With the federal government now in the crime-fighting business, the prime minister should be encouraged not to restrict her fledgling crackdown on crime to the metropolitan suburbs.
In Tamworth, we have been complaining about crime for years. The crime statistics continue to rise, and despite more police, residents say their city is still not safe.
Law and order always makes a good election issue, and there is probably a tinge of electioneering in the prime minister’s push to clean up the streets of western Sydney.
Ms Gillard has instructed the Home Affairs Minister, Jason Clare, to investigate ways to reduce suburban violence and to explore the limits of the federal government’s legal and constitutional responsibilities in combating crime.
But any federal involvement in crime fighting should not be restricted to violence – that is only one issue on a long list of episodes which are impacting on the safety and wellbeing of communities.
Crime does not stop at the Blue Mountains, and if Ms Gillard is serious about combating crime her campaign needs to focus on all the trouble spots.
Any campaign needs to be genuine, and there is already speculation this intervention is about winning votes and not locking up crooks.
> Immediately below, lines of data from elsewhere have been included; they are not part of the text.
Simulation summary

Sr3Bi2O4Te2 (R-3m) by r2SCAN+D3(BJ) => volume 21.7 Å3/atom
ZnMg2S2Se (C2) by PET-OMAD-S (machine-learned potential) => volume 18.5 Å3/atom
YNbGe (I4/mmm) by PET-MAD-S 1.6 (machine-learned potential) => volume 21.4 Å3/atom
Zr6CN5 (C2/m) by SevenNet-0 (machine-learned potential) => volume 12.4 Å3/atom
Fe2RuMn3Ni2 (R3m) by DFT-r2SCAN (remark: doubtful) => volume 12.9 Å3/atom
Ir2Si3 (P-4c2) by DFT-r2SCAN => volume 14.4 Å3/atom
Sr6CTeCl6 (P4/mmm) by DFT-PBEsol => volume 30.4 Å3/atom
Tl4SnSe8 (R3m), -1.5% axial strain in the [0001] direction by PET-OMAD-S+D3(BJ) (machine-learned potential) => volume 27.0 Å3/atom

First-principles data

According to MACE-MPA-0 (machine-learned potential), Li_Zr (8-fold site) in tetragonal Zr3GeO8 (space group I-42m) (1/6 substitution) has a ΔE_sub of 10.8 eV. At the HSE06+D3(BJ) level, I_Se in 2H-NbSe2 (1/16 substitution) shows a ΔE_sub of -0.6 eV. According to HSE06, Ge substituting for Si (next to 5 Si, 4 V and 1 W) in VW2MoSi8 (space group P4/mmm) (1 in 32) has a ΔE_sub of 0.6 eV. At the OFR2 level, Hf_V in CsCl-type RuV (1/16 substitution) (remark: doubtful: it includes the strain energy of another functional's geometry) shows a ΔE_sub of -0.6 eV. According to GGA-PBEsol, Se_S (site 1 of 2) in monoclinic CaBa2B2S6 (space group C2/m) (1/18 substitution) has a ΔE_sub of 0.5 eV. According to GGA-PBEsol, C_N in tetragonal NiCoCa2N2 (space group P4_2/mnm) (1/8 substitution) has a ΔE_sub of 2.1 eV. According to GGA-PBEsol, Au_Co in rhombohedral OsCoF6 (space group R-3) (1/4 substitution) (remark: doubtful: two programs disagree under PBEsol) has a ΔE_sub of 2.6 eV. At the rVV10 level, Te_Se in beta-InSe (1/16 substitution) shows a ΔE_sub of 0.5 eV. According to HSE06, Sn substituting for Al in Hf2WAl3 (space group R-3m) (1 in 12) has a ΔE_sub of 0.8 eV. At the r2SCAN+rVV10 level, La_Sr in orthorhombic Ag2SrS2 (space group Fddd) (1/6 substitution) shows a ΔE_sub of 0.4 eV. According to HSE06, P_S (4-fold site) in monoclinic VTiS3 (space group P2_1/m) (1/18 substitution) (remark: doubtful: it includes the strain energy of another functional's geometry) has a ΔE_sub of 1.2 eV. At the HSE06 level, Cl_Se in orthorhombic LiH2SeI (space group Pmma) (1/8 substitution) (remark: doubtful: it includes the strain energy of another functional's geometry) shows a ΔE_sub of 2.1 eV. At the GGA-PBEsol level, V substituting for Cu in GeCu2O4 (space group Fddd) (1 in 8) shows a ΔE_sub of -3.7 eV. According to LDA, Ge_Ga (site 2 of 6) in monoclinic AlGa6Sb7 (space group Cm) (1/18 substitution) (remark: doubtful: it includes the strain energy of another functional's geometry) has a ΔE_sub of 0.9 eV. According to LDA, Ir_Cu in tetragonal AlCuTe2 (space group I-42d) (1/8 substitution) (remark: doubtful: it includes the strain energy of another functional's geometry) has a ΔE_sub of 2.5 eV. At the OFR2 level, Hf_Sc (site 1 of 2) in orthorhombic Sc2YN3 (space group Pmmn) (1/8 substitution) (remark: doubtful: it includes the strain energy of another functional's geometry) shows a ΔE_sub of -0.6 eV.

Formula, Space group, Case, Functional, Remark, Result
Sr₂ZrBiO₆, P2₁/c, uniaxial strain ∥ [010]: -0.75%, MACE-MPA-0 (machine-learned potential), -, strain-induced change in total energy 0.396 meV/atom; uniaxial stress σ (positive in tension) -1.109 GPa
V₃Mn₄Ga, Pmmm, -, PBEsol, -, bulk modulus B0 229 GPa
Ti₆CoPt, I4/mmm, -, PET-OMat-S (machine-learned potential), -, lowest optical-branch frequency at the BZ center (negative for an imaginary mode) 98.43 cm^-1
Sc₆Bi₄SeS, C2, -, PET-MAD-S 1.6 (machine-learned potential), -, shear modulus (VRH average) 43.01 GPa; isotropic Young's modulus in the Voigt–Reuss–Hill (VRH) scheme 105.7 GPa; Poisson's ratio (Hill) 0.228; longitudinal sound speed in the polycrystalline material 4.205 km/s; transverse wave speed cT in a polycrystalline solid 2.496 km/s; ΘD (elastic) 283.8 K
Ga₂Al₄P₅As, P3m1, -, r2SCAN, -, average electron effective mass 0.34 m0
H5PCl2, Imm2, -, HSE06+D3(BJ), -, lowest optical-branch frequency at the BZ center (negative for an imaginary mode) 26.73 cm^-1
Mg₂ScIn₃, Cmmm, -, MACE-MPA-0 (machine-learned potential), -, average volume per atom 22.6 A^3/atom
Fe₃Cu, Pm3̄m, -, LDA, -, average volume per atom 10.4 A^3/atom
ordered Si₀.₅Ge₂.₅N₄, Pm, sheared by +3.6% between the [001] and [010] axes, M06-2X, -, theoretical Eg 7.49 eV
MnS₆F₂, C2/m, alternating spin-up and spin-down (001) planes, r²SCAN+rVV10, -, average volume per atom 18.4 A^3/atom
Ag₂In₂GaSn₃, C222, "biaxial ε∥ = +2%, (100) plane", r2SCAN, "doubtful: the k-mesh, or the interpolation on it, may be too coarse", strain-induced change in total energy 2.993 meV/atom; average of the two in-plane principal stresses (tension taken as positive) 1.194 GPa
Nb₂MoO₈, Cmm2, lattice parameters set to V₂MoO₈ values, HSE06, -, average electron effective mass 0.85 m0
Na₂ZnSiSe₄, I4̄2m, -, DD-r²SCANH, -, theoretical Eg 2.61 eV
Co₃Sb, Pm3̄m, -, revTPSS, -, formation energy 0.00 eV per atom
SrMg₂Hg₆, Immm, "biaxial ε∥ = +3.6%, (001) plane", HSE06, -, average volume per atom 26.4 A^3/atom
TiMo4Ge3, I4/mmm, -, BEEF-vdW, -, average volume per atom 15.5 A^3/atom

At this stage the prime minister has not released any details of what the federal government might be able to do, but there will be a limit.
It can provide funding to the states to invest in crime prevention and crime fighting initiatives, but it does not have the resources or the authority to tackle issues head-on.
The federal government’s elected representatives in western Sydney are vulnerable with polling suggesting some seats could fall to non-Labor candidates at the election later this year.
The escalation in the number of drive-by shootings and other incidents of gun crime in some Sydney suburbs is alarming. It is, however, up to the NSW Police Force to investigate, arrest and prosecute the perpetrators of gun crime.
The bigger issue for the federal government is investigating what’s behind the deterioration in lawful behaviour. What’s driving the rising crime rate? Is it drugs? Turf wars over drug territories and markets and are the drug-dependent committing crimes to feed their habits?
If illicit drugs are the root cause of the problems then addressing the drugs trade at a national level needs to be the federal government’s priority, not motherhood statements about wholesome intentions.